Linearly Separable Data and the Perceptron Learning Algorithm

Consider a binary classification problem such as determining if an image of a handwritten character is the number 2 or if it is a different chracter.

If one can represent each images in a space (e.g., a feature space $F$) such that there exists a line, plane or hyperplane that perfectly separates the two classes (2's and non 2's), then the data is linearly separable. One of the most effect methods for solving this classification problem is the Perceptron Learning Algorithm (PLA).

Let's consider some linearly separable data

In [1]:
from numpy import *
%pylab inline

d = 2 #2 dimensions
n = 100 #data points
x = random.rand(d,n) #randomly place points in 2D
#print(x)
subplot(111,aspect=1)
plot(x[0],x[1],'o')
Populating the interactive namespace from numpy and matplotlib
Out[1]:
[<matplotlib.lines.Line2D at 0x11d140320>]

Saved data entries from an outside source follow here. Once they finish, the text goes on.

Calculated properties

anatase (TiO₂) by GFN1-xTB (tight binding) -> total energy with respect to the P6422 structure -50.66 meV atom⁻¹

Within ωB97M-V//ωB97X-D3(BJ), gaseous TaCl(NH2) (name: amidochlorotantalum) (remark: a ground state's spin is unsure; spin-contaminated) is found to have a Ta 6s contribution to the orbital from which the electron is removed in vertical ionisation of 55 %, a Ta 5d contribution to the orbital from which the electron is removed in vertical ionisation of 41 % and a root-mean-square orbital radius r_rms of the electron removed by vertical ionization of 1.7 Å.
gaseous TaS (name: tantalum monosulfide) was studied in ωB97M-V//ωB97X-D3(BJ) (remark: a ground state's spin is unsure), where its Ta 6s contribution to the orbital from which the electron is removed in vertical ionisation equals 76 %, its Ta 5d contribution to the orbital from which the electron is removed in vertical ionisation equals 20 % and its root-mean-square orbital radius r_rms of the electron removed by vertical ionization equals 1.8 Å.
gaseous Ta(NtBu)(NEtMe) (name: (tert-butylimido)(ethylmethylamido)tantalum) was studied in ωB97M-V//ωB97X-D3(BJ), where its Ta 6s contribution to the orbital from which the electron is removed in vertical ionisation equals 57 %, its Ta 5d contribution to the orbital from which the electron is removed in vertical ionisation equals 32 %, its ionized-orbital character not attributable to occupied free-atom shells (vertical ionization) equals 6 % and its root-mean-square orbital radius r_rms of the electron removed by vertical ionization equals 1.8 Å.
gaseous TaCl (name: tantalum monochloride) was studied in ωB97M-V//ωB97X-D3(BJ) (remark: a ground state's spin is unsure), where its Ta 6s contribution to the orbital from which the electron is removed in vertical ionisation equals 84 %, its Ta 5d contribution to the orbital from which the electron is removed in vertical ionisation equals 10 %, its ionized-orbital character not attributable to occupied free-atom shells (vertical ionization) equals 4 % and its root-mean-square orbital radius r_rms of the electron removed by vertical ionization equals 1.9 Å.
Within ωB97M-V//ωB97X-D3(BJ), gaseous Ta(SH) (name: (sulfanyl)tantalum) (remark: a ground state's spin is unsure) is found to have a Ta 6s contribution to the orbital from which the electron is removed in vertical ionisation of 75 %, a Ta 5d contribution to the orbital from which the electron is removed in vertical ionisation of 21 % and a root-mean-square orbital radius r_rms of the electron removed by vertical ionization of 1.9 Å.
Within ωB97M-V//ωB97X-D3(BJ), gaseous TaO(OMe) (name: methoxooxotantalum) (remark: spin-contaminated) is found to have a Ta 6s contribution to the orbital from which the electron is removed in vertical ionisation of 60 %, a Ta 5d contribution to the orbital from which the electron is removed in vertical ionisation of 31 %, an ionized-orbital character not attributable to occupied free-atom shells (vertical ionization) of 6 % and a root-mean-square orbital radius r_rms of the electron removed by vertical ionization of 1.7 Å.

lets draw a line and split the points into 2 groups, above vs below the line

In [3]:
# lets use the line y = 1/3 + 2/3 x, or 0=-1-2x+3y

y = sign(dot(array([-2,+3.]),x) - 1)
#print(y)

xp = x.T[y>0].T 
xm = x.T[y<0].T 
subplot(111,aspect=1)
plot(xp[0],xp[1],'rx')
plot(xm[0],xm[1],'bx');

Let's modify things so there's only an inner product

In [5]:
#Define a 3D vector that is [1,x_1,x_2]
X = empty((d+1,n))
X[0,:] = 1
X[1:,:] = x

W_true = array([-1,-2,3.])
y = sign(dot(W_true,X))
#print(y)

def draw_points(X,y):
    subplot(111,aspect=1)
    xp = X[1:,y>0]
    xm = X[1:,y<0] 
    plot(xp[0],xp[1],'rx')
    plot(xm[0],xm[1],'bx');
    
draw_points(X,y)

Let's open up a little space between the classes

In [6]:
# let's open up a little space between the classes
halfgap = 0.05
X[-1,y>0] += halfgap
X[-1,y<0] -= halfgap
draw_points(X,y)

Now forget that we already know a separating W and the labels $\{y_i\}$

Our task is identify a separating hyperplane, $W$, using just some of the known labels $y_i$ that can classify the labels of all points. This is a binary supervised linear classification problem. We will use the PLA.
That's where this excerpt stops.